Recently, former ACLU president and current NYU law professor Nadine Strossen was hosted by the Rochester Institute of Technology’s Center for Statesmanship, Law and Liberty. In her astute and provocative address titled, “Hostile Environment Policies for Free Speech,” Strossen asked large questions about the current state of fee speech on academic campuses. “Just one minute of showing the wrong YouTube video in class can ruin a professor’s career,” she said.
To summarize her positions, Stroessen sees a full frontal assault on personal expression at institutions of higher learning. She sees an epidemic of disinviting speakers because some community members find them offensive. She sees a close-minded, cowardly, and bigoted landscape devoid of public debate. Instead of learning how to think for themselves, and to be confronted by opinions and views that are not familiar or agreeable, she argues that students are shielded from any idea that upsets them or makes them uncomfortable. Sarcasm has been criminalized. Satire is intolerable. Independent thought is banned.
It is interesting to note that Strossen comes by her civil libertarianism naturally. In an interview she said: “My father was a holocaust survivor and my mother’s father was a protestor during World War I when he came to this country as an immigrant, and was literally spat upon for not going to fight in the war. His official sentence for being a conscientious objector was to be forced to stand against the courthouse in Hudson County, New Jersey so that passer-by could spit on him.”
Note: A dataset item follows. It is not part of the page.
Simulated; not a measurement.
{"formula": "Tl3YSb2S6", "space_group": "C2/m", "property": "spin–orbit splittings at the band edges", "method": {"name": "r²SCAN with spin–orbit coupling", "program": "dft", "known_error": "In our tests on 11 semiconductors with no atom heavier than tellurium, r²SCAN's split-off energies were typically 5% under the measured ones (in Carrier and Wei, arXiv:cond-mat/0403409), while its gaps are usually too narrow, and its spin splittings have had only one test against measurement (Sakano et al., arXiv:1205.3005)."}, "notes": ["The bands, and so the gap, were made self-consistent with spin–orbit coupling, with no atom moved.", "The crystal has an inversion, which with time reversal keeps every level twofold, so no band's spins are split.", "Coordinates of k are in the reciprocal axes of the conventional cell.", "The remaining notes are on the crystal's structure and ground state.", "Without spin–orbit coupling, a narrow gap in r²SCAN+rVV10 of a compound of Sb, Te, Hg or Tl can be too wide as well as too narrow.", "With spin–orbit coupling a gap in r²SCAN+rVV10 is usually too narrow, so it needn't be nearer the real one than the gap without."], "values": {"r²SCAN_gap_without_the_coupling_eV": 1.07, "r²SCAN_gap_with_the_coupling_eV": 0.93, "valence_top_at": "near k = (0, 0.67, 0)", "conduction_bottom_at": "zone-boundary point k = (0, 1, 0)", "valence_spin_splitting_meV": 0, "valence_spin_splitting_coefficient_α_eV_Å": 0, "conduction_spin_splitting_meV": 0, "conduction_spin_splitting_coefficient_α_eV_Å": 0}, "structure": {"cell": {"a": 6.939, "b": 12.02, "c": 7.719, "beta": 107.4}, "sites": [["Tl", "2a", 0, 0, 0], ["Tl", "4g", 0, 0.3343, 0], ["Y", "2d", 0, 0.5, 0.5], ["Sb", "4h", 0, 0.1665, 0.5], ["S", "4i", 0.2346, 0, 0.7018], ["S", "8j", 0.2337, 0.3339, 0.7035]], "relaxed_in": "r²SCAN+rVV10", "starting_structure": "a calculated one from the Alexandria database"}, "ground_state": {"method": "r²SCAN+rVV10", "program": "dft", "energy_above_hull_meV_per_atom": 26, "magnetic_order": "none"}, "notes_on_the_results": {"notes": ["Without the coupling, neither edge is a threefold level that lies clear of the other bands, so no split-off energy is given."]}, "run_times": {"this_property": ["r²SCAN single point, 2 runs (12 atoms): 14 s (40 k-points) and 21 s (135 k-points) on 4 vCPUs (Intel Xeon).", "r²SCAN single point with band energies, 2 runs (12 atoms, 40 k-points): 11 s (bands at 50 k-points) and 17 s (bands at 78 k-points) on 16 vCPUs (Intel Xeon).", "r²SCAN single point with band energies (12 atoms, 40 k-points, bands at 17 k-points): 19 s on 4 vCPUs (Intel Xeon).", "r²SCAN+SOC single point with band energies (12 atoms, 40 k-points, with a search for the band edges over many further k-points): 18 s on 16 vCPUs (Intel Xeon).", "Together these used 16 vCPU-minutes."]}}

Stossen has been figuratively spat on her entire career. When she contends that too much free speech has been censored, there is someone in the audience who has been the victim of hate speech and wants retribution. When she says that explicit consent in sexual relationships is too narrow a concept of consent, there is a young woman or man in the rows who had been raped or sexually assaulted. And when she says that to be bombarded by viewpoints is not bad, for that is the purpose of college, inevitably there will be someone in the student body who has felt violated by the spoken and written expression of someone else’s ideas. Strossen does not hold these views because they are popular or safe. She holds them because they are quintessentially American, and to let go of them means the collapse of the First Amendment.

As she explained in her lecture, there was once a time when we burned women as witches because we did not understand their form of expression. With the slow and steady evolution of due process and individual freedom, we have reached a point where the unknown does not need to be suppressed or persecuted in order to be overcome. With the advance of reason and science we can now overcome our fears through curiosity, investigation, communication and mutual understanding. But these virtues of inquiry and learning can only be developed and mastered if they are allowed to be confronted by opposing viewpoints.